According to the passage below on special treatment for the rich, what did Theodore Roosevelt call the Robber Barons?
======== Quoted passage ========
Los Angeles community activists have come forward with statements that there are thousands of in-mates of the LA County jails with AIDS and other serious illnesses and don't get released, which of course is true through the country. There is a general consensus across most of the political spectrum that the rich and famous get special treatment, even the "undeserving rich" like Paris Hilton who doesn't appear to have any "redeeming social value"(in the late 19th century, Victorian liberals tried to distinguish between the "deserving poor," the honest working people, and the "undeserving poor,"their criminal compatriots, while liberal reformers tried to get rid of the Robber Barons whom Theodore Roosevelt later called "malefactors of great wealth" while protecting those capitalist they claimed contributed to prosperity).
For George Bush there is not now nor has there ever been "deserving poor" or "undeserving rich."
Whatever Putin thinks doesn't really matter so much given the weakness of his government.
======== Supplied data ========
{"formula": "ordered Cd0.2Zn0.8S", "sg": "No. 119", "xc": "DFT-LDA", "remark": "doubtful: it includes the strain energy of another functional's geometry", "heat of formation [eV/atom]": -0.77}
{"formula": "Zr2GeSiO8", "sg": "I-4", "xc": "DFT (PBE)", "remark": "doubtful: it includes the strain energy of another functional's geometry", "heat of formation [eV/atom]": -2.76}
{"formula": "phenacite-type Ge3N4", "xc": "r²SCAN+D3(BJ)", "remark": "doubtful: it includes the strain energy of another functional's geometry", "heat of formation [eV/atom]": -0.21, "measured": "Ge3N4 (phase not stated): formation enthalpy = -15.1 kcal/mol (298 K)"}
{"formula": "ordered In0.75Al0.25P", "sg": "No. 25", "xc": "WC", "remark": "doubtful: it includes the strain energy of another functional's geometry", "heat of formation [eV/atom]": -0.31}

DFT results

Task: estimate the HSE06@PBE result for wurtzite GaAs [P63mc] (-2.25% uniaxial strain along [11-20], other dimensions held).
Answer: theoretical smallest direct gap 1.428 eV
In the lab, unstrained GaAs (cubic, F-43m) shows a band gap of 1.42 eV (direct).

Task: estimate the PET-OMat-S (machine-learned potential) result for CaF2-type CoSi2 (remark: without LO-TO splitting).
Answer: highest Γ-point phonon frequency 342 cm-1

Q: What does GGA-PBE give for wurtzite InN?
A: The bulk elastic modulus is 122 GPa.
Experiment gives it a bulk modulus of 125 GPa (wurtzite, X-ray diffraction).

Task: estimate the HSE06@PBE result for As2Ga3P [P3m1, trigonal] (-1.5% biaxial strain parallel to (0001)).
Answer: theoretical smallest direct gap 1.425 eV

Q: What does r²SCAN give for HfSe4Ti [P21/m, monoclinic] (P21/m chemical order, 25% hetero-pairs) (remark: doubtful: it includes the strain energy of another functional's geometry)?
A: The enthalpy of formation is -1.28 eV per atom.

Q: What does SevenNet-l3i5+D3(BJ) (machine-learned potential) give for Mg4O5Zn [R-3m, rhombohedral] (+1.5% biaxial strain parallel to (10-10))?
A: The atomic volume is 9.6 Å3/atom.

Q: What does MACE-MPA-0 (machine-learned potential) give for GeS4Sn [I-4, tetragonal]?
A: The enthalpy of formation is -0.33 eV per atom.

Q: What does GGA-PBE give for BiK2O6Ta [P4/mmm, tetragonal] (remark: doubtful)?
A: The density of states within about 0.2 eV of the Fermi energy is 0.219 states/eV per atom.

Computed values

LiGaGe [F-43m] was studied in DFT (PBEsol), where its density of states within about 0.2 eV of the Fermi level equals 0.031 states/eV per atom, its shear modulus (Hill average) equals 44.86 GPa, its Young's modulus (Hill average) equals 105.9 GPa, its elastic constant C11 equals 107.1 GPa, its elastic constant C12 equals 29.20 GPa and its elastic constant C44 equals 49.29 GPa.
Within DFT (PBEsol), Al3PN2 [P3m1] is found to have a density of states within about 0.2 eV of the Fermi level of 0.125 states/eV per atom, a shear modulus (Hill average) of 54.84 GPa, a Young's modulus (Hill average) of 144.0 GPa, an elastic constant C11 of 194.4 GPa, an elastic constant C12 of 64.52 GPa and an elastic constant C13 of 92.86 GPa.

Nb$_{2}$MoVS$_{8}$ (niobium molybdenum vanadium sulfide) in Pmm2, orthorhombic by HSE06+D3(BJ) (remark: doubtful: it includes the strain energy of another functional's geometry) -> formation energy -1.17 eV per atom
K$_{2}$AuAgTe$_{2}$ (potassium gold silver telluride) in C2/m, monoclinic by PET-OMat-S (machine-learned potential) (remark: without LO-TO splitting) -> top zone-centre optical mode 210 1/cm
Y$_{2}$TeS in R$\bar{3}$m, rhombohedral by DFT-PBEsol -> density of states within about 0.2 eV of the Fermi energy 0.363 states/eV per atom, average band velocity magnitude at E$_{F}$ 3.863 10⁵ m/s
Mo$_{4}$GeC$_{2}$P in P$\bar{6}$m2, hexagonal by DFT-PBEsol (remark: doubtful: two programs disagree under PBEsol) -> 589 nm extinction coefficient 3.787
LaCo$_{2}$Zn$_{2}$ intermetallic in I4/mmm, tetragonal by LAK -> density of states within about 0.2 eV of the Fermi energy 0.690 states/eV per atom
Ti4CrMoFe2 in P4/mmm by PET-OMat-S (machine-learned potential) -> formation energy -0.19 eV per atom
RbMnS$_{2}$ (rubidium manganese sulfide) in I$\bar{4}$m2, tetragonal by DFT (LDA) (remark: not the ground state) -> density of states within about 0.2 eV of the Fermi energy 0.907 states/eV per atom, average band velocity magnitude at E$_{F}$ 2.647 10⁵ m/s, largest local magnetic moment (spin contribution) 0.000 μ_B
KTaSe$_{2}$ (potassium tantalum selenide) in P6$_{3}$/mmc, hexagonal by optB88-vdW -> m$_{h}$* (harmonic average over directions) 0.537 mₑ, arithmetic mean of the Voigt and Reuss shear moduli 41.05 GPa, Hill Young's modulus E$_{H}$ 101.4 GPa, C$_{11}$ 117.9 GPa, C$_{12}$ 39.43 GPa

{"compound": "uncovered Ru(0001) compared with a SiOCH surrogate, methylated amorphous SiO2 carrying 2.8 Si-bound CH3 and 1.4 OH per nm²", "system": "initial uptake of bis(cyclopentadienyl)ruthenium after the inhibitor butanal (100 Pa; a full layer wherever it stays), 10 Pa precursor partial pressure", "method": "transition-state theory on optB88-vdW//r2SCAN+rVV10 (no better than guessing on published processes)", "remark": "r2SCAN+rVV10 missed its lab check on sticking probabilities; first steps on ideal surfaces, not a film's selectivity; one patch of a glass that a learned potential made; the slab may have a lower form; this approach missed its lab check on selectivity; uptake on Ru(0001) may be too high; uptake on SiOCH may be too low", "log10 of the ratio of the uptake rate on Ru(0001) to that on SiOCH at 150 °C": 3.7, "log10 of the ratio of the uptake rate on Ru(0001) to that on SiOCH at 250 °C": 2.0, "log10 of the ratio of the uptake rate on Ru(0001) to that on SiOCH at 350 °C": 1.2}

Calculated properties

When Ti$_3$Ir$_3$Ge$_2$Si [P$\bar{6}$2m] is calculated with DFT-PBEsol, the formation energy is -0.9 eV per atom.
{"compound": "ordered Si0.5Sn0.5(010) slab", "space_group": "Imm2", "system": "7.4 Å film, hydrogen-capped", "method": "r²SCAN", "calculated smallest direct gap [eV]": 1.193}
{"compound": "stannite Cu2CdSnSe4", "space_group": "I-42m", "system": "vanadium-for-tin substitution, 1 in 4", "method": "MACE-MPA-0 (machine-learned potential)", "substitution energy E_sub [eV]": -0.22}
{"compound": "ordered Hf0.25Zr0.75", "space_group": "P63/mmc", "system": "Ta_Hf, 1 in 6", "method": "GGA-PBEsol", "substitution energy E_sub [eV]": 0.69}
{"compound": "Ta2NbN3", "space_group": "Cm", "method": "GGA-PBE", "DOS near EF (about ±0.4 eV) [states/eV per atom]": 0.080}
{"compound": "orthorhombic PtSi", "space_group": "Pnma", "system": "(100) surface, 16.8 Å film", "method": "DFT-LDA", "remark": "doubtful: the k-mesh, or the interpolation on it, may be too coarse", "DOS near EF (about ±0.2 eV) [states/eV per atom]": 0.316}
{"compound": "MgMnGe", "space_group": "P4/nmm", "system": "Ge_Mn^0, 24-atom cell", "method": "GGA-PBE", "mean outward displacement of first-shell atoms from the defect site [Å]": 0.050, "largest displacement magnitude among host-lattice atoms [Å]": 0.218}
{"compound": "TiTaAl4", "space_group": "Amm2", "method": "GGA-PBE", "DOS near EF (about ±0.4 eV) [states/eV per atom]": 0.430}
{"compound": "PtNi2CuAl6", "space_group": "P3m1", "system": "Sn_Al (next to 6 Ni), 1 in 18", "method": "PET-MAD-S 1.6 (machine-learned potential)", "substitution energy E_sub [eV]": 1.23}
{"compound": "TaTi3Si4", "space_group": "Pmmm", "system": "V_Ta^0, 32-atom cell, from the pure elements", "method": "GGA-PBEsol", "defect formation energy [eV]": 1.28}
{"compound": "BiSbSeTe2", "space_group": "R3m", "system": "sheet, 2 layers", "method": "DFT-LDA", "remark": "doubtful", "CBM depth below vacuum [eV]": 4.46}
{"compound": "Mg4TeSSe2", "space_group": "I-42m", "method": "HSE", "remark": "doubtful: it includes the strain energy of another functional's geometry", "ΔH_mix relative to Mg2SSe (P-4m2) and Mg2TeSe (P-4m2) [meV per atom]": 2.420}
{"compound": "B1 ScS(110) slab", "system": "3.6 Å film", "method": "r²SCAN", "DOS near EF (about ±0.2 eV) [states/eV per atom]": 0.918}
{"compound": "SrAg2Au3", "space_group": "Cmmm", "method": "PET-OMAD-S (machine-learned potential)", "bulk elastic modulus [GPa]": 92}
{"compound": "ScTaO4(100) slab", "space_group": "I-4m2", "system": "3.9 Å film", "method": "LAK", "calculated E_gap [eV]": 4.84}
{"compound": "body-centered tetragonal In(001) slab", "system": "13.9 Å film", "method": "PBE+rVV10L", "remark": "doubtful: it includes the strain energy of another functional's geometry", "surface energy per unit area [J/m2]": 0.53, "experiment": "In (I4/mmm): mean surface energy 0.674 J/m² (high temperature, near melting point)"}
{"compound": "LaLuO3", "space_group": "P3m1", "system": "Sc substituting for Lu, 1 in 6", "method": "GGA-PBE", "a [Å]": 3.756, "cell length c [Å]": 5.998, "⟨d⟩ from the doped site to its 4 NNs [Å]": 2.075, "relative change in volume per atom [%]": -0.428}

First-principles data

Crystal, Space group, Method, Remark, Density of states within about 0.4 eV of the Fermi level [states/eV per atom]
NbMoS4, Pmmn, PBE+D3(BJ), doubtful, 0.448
========
======== Supplied data ========
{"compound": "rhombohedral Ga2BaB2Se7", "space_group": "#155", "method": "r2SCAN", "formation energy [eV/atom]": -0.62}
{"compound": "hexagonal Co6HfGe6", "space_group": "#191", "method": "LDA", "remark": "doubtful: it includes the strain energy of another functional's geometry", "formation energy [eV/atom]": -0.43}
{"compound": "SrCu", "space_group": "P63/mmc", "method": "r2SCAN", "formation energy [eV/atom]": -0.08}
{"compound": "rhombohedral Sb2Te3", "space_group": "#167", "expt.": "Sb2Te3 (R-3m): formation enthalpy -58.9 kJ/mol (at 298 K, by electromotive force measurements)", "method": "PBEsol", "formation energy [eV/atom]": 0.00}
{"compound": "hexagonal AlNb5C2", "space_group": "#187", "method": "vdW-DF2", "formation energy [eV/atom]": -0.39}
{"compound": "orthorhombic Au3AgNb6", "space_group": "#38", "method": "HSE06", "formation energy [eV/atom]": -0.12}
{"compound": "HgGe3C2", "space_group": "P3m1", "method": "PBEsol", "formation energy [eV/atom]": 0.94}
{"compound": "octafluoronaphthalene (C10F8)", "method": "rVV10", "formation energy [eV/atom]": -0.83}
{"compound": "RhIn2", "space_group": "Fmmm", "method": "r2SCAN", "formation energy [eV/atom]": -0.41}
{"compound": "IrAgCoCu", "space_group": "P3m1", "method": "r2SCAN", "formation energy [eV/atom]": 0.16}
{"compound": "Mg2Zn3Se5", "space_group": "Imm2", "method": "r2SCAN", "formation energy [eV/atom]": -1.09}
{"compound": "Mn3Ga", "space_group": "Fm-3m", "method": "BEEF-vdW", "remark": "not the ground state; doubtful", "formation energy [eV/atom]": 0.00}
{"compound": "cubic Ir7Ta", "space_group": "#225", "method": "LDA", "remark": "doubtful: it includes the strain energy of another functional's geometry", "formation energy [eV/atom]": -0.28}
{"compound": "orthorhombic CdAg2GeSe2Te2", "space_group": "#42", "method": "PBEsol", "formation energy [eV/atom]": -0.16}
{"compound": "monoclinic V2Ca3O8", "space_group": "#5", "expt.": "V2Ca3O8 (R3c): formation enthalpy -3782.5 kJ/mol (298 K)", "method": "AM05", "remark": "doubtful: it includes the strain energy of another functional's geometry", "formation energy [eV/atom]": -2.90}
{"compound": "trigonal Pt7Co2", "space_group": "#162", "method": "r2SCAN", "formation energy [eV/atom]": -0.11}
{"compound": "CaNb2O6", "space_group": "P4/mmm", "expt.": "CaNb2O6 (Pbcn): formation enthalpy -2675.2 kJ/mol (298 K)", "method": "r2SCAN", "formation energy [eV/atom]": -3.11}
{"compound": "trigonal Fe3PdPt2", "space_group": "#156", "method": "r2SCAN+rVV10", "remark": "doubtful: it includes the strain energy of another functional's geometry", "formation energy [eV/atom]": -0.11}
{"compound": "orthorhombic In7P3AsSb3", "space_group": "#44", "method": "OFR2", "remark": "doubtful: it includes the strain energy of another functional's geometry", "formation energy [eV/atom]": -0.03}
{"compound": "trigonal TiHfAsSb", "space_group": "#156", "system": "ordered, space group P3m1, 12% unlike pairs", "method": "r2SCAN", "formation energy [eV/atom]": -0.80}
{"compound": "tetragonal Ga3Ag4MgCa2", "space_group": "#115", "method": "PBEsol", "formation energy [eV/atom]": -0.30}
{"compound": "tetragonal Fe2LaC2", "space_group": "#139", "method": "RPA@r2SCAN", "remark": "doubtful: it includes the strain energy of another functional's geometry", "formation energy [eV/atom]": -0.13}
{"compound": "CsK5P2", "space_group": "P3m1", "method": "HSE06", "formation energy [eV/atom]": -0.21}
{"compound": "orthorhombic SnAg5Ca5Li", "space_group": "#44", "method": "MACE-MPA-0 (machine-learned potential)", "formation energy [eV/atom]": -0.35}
========
======== Supplied data ========
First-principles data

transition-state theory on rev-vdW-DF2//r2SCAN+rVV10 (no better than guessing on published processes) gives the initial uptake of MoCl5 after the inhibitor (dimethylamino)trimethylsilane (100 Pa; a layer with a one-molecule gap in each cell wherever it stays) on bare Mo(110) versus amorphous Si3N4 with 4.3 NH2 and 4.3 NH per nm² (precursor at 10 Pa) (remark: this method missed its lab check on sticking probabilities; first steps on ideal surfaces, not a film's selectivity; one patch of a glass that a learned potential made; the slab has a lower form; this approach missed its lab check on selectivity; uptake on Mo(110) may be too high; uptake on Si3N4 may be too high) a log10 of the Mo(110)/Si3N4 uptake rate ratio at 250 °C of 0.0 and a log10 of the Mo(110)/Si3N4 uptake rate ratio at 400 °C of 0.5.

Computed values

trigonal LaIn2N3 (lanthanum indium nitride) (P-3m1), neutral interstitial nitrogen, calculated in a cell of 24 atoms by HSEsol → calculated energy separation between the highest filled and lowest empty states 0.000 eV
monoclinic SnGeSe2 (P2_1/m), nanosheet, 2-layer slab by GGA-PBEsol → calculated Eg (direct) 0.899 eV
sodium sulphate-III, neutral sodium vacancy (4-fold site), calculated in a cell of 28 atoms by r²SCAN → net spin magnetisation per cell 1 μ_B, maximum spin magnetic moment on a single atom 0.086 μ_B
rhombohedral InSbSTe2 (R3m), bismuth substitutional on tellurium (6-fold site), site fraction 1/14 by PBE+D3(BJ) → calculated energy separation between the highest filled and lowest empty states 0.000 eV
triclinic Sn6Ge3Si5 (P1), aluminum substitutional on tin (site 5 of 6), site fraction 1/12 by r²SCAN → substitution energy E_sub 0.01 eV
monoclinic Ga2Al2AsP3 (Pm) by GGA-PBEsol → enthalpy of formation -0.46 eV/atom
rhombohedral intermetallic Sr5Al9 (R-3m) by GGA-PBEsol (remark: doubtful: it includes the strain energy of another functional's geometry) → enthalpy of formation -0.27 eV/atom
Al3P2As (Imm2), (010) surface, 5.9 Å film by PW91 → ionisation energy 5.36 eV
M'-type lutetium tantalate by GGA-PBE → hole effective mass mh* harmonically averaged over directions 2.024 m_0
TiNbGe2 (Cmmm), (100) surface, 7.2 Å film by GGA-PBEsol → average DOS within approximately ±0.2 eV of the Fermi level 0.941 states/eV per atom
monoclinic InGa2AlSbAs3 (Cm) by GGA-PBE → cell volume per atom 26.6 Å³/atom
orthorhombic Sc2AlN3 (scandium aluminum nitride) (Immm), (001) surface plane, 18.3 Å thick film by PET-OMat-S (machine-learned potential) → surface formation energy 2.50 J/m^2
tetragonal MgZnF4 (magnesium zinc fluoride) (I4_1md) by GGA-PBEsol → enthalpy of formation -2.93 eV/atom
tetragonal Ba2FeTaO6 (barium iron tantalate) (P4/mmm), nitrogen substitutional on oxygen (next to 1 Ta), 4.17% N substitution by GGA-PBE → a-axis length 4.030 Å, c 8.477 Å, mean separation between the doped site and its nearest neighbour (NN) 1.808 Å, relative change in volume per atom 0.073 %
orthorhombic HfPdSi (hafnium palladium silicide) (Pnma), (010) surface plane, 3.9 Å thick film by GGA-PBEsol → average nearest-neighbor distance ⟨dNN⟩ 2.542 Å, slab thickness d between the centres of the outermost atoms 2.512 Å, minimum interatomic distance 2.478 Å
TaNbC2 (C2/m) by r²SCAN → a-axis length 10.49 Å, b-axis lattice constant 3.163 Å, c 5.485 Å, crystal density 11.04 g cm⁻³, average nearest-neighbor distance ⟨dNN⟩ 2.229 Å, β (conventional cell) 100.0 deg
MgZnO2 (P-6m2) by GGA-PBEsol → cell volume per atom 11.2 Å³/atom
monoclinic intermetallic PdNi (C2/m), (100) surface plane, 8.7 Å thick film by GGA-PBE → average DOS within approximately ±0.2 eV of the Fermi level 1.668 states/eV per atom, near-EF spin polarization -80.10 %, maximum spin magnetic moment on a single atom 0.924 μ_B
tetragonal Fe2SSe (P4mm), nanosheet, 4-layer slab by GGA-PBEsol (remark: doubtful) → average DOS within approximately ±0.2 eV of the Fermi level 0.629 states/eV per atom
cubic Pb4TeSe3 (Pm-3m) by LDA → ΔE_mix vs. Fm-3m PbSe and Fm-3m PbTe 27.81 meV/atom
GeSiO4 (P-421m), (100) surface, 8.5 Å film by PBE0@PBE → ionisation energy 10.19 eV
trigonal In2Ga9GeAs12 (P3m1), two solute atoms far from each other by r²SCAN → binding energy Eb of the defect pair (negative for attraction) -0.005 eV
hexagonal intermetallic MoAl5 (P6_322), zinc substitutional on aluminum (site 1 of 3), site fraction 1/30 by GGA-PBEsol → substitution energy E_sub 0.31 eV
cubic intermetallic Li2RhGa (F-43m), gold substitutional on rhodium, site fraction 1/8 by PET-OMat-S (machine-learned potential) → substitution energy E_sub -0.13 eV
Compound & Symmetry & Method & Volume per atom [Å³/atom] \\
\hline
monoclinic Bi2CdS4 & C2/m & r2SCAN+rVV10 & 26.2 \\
========
## [Answer space]
He called them "malefactors of great wealth."